- “It started out with Bruce saying, ‘Here's a boatload of songs.'” Clay McLeod Chapman's latest project has the Richmond writer collaborating with one of Virginia's more distinguished musical sons.
On the phone, Clay McLeod Chapman sounds as giddy as a kid at Christmas. The Richmond native is calling from Norfolk, where he's working with a large creative team that includes celebrated musician Bruce Hornsby and Tony Award-winning director John Rando on the world premiere production of “SCKBSTD” (pronounced “sick bastard”), opening at Virginia Stage in Norfolk this weekend. “I'm in a room with all of these Grammy winners and Tony winners,” Chapman says. “I want to turn to the person next to me and say, ‘Can you believe this?'”
When still a teenager in the 1990s, Chapman electrified the Richmond theater scene with his “Pumpkin Pie Show,” a rollicking and ever-changing performance piece built around his decidedly dark short stories. He's since toured the world with the show, collected some of his stories in “Rest Area” (published in 2002), and written a novel (2003's “Miss Corpus”). It was this novel that brought him to the attention of Hornsby and the producers of the play.
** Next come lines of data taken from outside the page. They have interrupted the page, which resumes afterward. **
BeGa8Pt3 (100) surface in #5 by ML-PBEsol → surface energy 1.05 J/m²
fcc Cu, dilute Ti impurity by ML-r2SCAN → heat of solution from its element 0.26 eV
CaAgZnSi2 in #119 by ML-r2SCAN → plasma frequency 4.78 eV
SrPdCuZn in #160 by ML-r2SCAN → plasma frequency 5.48 eV
ZrO2-CaO-P2O5 glass (molar ratio 55.9:36.6:7.5) by ML-r²SCAN+rVV10 (remark: a learned potential made the glass) → Young's modulus 96 GPa
KAl2TcPt2O11 in P-1 by ML-HSE06 → estimated band gap 1.95 eV
C41H33Si26 glass (2.447 g/cm3) by ML-r²SCAN+rVV10 (remark: a learned potential made the glass) → formation energy 0.07 eV/atom
PdPt in #123, neutral palladium vacancy (VPd), Pd-rich by ML-r2SCAN → formation energy 0.96 eV
BAs(111)B (F-43m)/HfS2(0001) (P-3m1) interface by ML-r²SCAN+rVV10 (remark: this method failed a lab check) → work of separation 0.37 J/m²
Gd4Ni11In20 in #12 by ML-r2SCAN → phonon-limited resistivity at 300 K 34.9 μΩ cm
NiZnTeO5 in #15 by ML-r2SCAN → static dielectric constant 10.2
amorphous Sb97Zn3 oxide by ML-r2SCAN (remark: a learned potential made the glass) → static dielectric constant 15.2
O-terminated diamond(111) with a CuGa2 overlayer by ML-r2SCAN → interface energy -3.70 J/m²
BaNb4O6(100) (P4/mmm)/Sr3As4(010) (Fdd2) by ML-r²SCAN+rVV10 with HSE06 band edges (remark: this method failed a lab check) → electron barrier 0.42 eV
MoPWO6 in #19 by ML-r²SCAN+U+rVV10 → electron effective mass 2.9 electron masses
Ga2AsSb(110) with a ScPd overlayer by ML-r2SCAN → interface energy 0.01 J/m²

Machine-learning estimates for materials that may not exist (not simulated directly).

amorphous Zr53La17Li15Ta15 oxide by ML-r2SCAN+rVV10 (remark: a learned potential made the glass) → modulus of elasticity 111 GPa
amorphous Si86La14 oxide by ML-r2SCAN (remark: a learned potential made the glass) → low-frequency dielectric constant 5.9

As Chapman tells the story, producer Michael Rafael had long considered Hornsby's character-based songs ripe for development into a musical. But when the Williamsburg-based pianist began writing songs inspired by a creepy stranger who'd been cruising the streets of his hometown, the producer felt stuck on who would write the libretto. Then he ran into someone in an elevator who'd just read Chapman's novel, also about “a crazy guy in a car.” Rafael gave Chapman a call and, with the Virginia connection in his favor, the author soon found himself in meetings with Hornsby.
Chapman has a growing list of playwriting credits — his “Lee's Miserables” and “Volume of Smoke” have been produced locally — but he's never worked on this kind of collaboration. “It started out with Bruce saying, ‘Here's a boatload of songs,'” Chapman recalls. “He'd been tinkering with ideas for a while. It was like having a map where all of the highways have been erased. I had the destinations but I had to get the story from one place to the next.”
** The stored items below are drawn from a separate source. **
# Output of a DFT surrogate (not simulated directly)

ML-r2SCAN+U+rVV10 run on MnCs2Cl6 in Fm-3m finished: electron effective mass = 2.01 m0
ML-r2SCAN meta-GGA run on Ga4LiK3O8 in P2_1 finished: average lattice thermal conductivity κ_L at 300 K without isotope scattering (Boltzmann transport equation, r2SCAN) = 1.66 W m-1 K-1
an ML model of a dielectric-dependent hybrid+SOC run on β-Al0.75In0.5Ga0.75O3/β-AlIn0.5Ga0.5O3 heterojunction grown on β-Al1.5Ga0.5O3(001) (remark: this method failed a lab check) finished: valence-band edge of the first layer above that of the second layer = 0.07 eV
ML-r2SCAN meta-GGA run on Pt3RuO8 in Immm, paired Pt-on-Ru and Ru-on-Pt antisites, charge: 0 finished: energy cost of swapping two nearby atoms = 0.01 eV
ML-r2SCAN+rVV10 with HSE06 band edges run on monolayer WSe2 on RuO2(110) (remark: this method failed a lab check) finished: Φ_Bn = 1.63 eV
ML-HSE06+SOC run on In0.125Ga0.875As0.8125P0.1875/GaAs0.1875Sb0.8125 on GaAs(001) (remark: this method failed a lab check) finished: conduction-band edge of the second layer above that of the first layer = 0.22 eV
ML-HSE06+SOC run on AlAs0.125Sb0.875/In0.25Al0.75As0.1875Sb0.8125 on GaSb(001) (remark: this method failed a lab check) finished: conduction-band edge of the second layer above that of the first layer = 0.04 eV
ML-r2SCAN meta-GGA run on KCu2S3 in P-3m1, Cu and K on each other's sites, charge: 0 finished: energy cost of swapping two nearby atoms = 2.23 eV
ML-r2SCAN meta-GGA run on Li3NbTi4(112) surface in I4/mmm finished: vacuum work function = 3.31 eV
ML-r2SCAN meta-GGA run on ZrTiVAs3 in I213, (321) surface finished: specific surface energy = 1.34 J/m^2
ML-r2SCAN meta-GGA run on crystalline Ta3TiN4 on amorphous SiO2 (remark: a learned potential made the glass; this method failed a lab check) finished: effective work function of the metal on the dielectric = 4.97 eV
ML-HSE06+D3 run on (CH3OH)C5·2H2O in P2_1/c finished: predicted band gap E_g = 5.50 eV
ML-HSE06+SOC run on In0.375Al0.625As0.75P0.25/InP on GaAs(001) (remark: this method failed a lab check) finished: valence-band edge of the first layer above that of the second layer = -0.01 eV
ML-evGW0 run on Mo2ZnMnMg3O11 in P-1 finished: predicted band gap E_g = 2.52 eV
ML-r2SCAN meta-GGA run on Bi2MgO6(0001) surface in P-31m finished: specific surface energy = 0.62 J/m^2
ML-r2SCAN with hybrid band edges run on amorphous Y0.6Al0.4O1.5/single-layer MoSe2 heterojunction (remark: a learned potential made the glass; this method failed a lab check) finished: electron tunneling barrier = 2.77 eV
ML-r2SCAN meta-GGA run on iridium (Ir) in Fm-3m, isolated Ba impurity finished: solution enthalpy referenced to the pure solute element = 5.51 eV
ML-HSE06 hybrid DFT run on BaNa2Tm2US14 in C2/m, Sb on U's site (remark: further charges may be stable; 4f levels left out) finished: (+/0) CTL above the VBM = 0.82 eV
ML-r2SCAN+rVV10 run on magnesium oxide (MgO) in Pmn2_1, (120) face finished: specific surface energy = 1.72 J/m^2
ML-r2SCAN meta-GGA run on Cu5Pd2Mn(110) surface in Pbam finished: vacuum work function = 4.42 eV
ML-r2SCAN+rVV10 with HSE06 band edges run on Zn(10-10)/single-layer PdSe2 junction (remark: this method failed a lab check) finished: Φ_Bn = 0.78 eV
ML-r2SCAN+rVV10 run on NpAl2TlSe2Cl9 in C2/c finished: hole effective mass m_h* = 9.9 m0
ML-r2SCAN meta-GGA run on YOF in P4/nmm, F and O on each other's sites, charge: 0 finished: energy cost of swapping two nearby atoms = 0.37 eV
ML-r2SCAN+rVV10 run on Y(0001)/KBr(001) (remark: this method failed a lab check) finished: work of separation = 0.41 J/m^2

And a challenging story it is. According to the official synopsis, “SCKBSTD tells the story of close-knit small town rocked with rumor and fear when a stranger moves in and cruises the streets in his Dodge.” Chapman elaborates, “It's it's a show that explores the kind of pre-conceived notions people have, particularly in this post 9/11 climate. Is this guy a pedophile, a terrorist? What is going on behind the surface?”
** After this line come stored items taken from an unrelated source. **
Estimates, from a fitted model

# ML-estimated band gap [electronvolts]; ML-estimated volume per atom [Å³/atom]; ML-estimated thermal conductivity k [W/(m K)]; ML-estimated highest zone-centre phonon frequency [cm⁻¹]
BaWSe4 (P2/c) = 1.49 30.1 1.01 313
Li0.75Na0.25AlO2 = 7.08 10.87 4.59 872
CsTlSe3 = 1.51 33.7 0.383 236
Rb0.08Cs0.92Cl = 7.99 36.1 0.69 121
BaRbAsS4 = 2.93 28.8 0.99 449
Ni0.85Cu0.15O = 2.76 9.22 11.3 544
CdCo3(TeCl2)2 = 2.21 23.9 1.33 329
GaAs0.99Bi0.01 = 1.29 22.8 24.1 270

Chapman credits the producers for giving him relative carte blanche and Hornsby for not hampering his darker tendencies. “In a strange way, the darkness has been more of an issue for me,” Chapman says. “Bruce is a provocateur. He likes to find the edge and keep on going. There have been times I've found myself thinking, ‘Maybe we should not go there.'” S
“SCKBSTD” opens at Virginia Stage on Jan. 21 and runs through Feb. 6. For information call 757-627-1234 or go to http://www.VAstage.com.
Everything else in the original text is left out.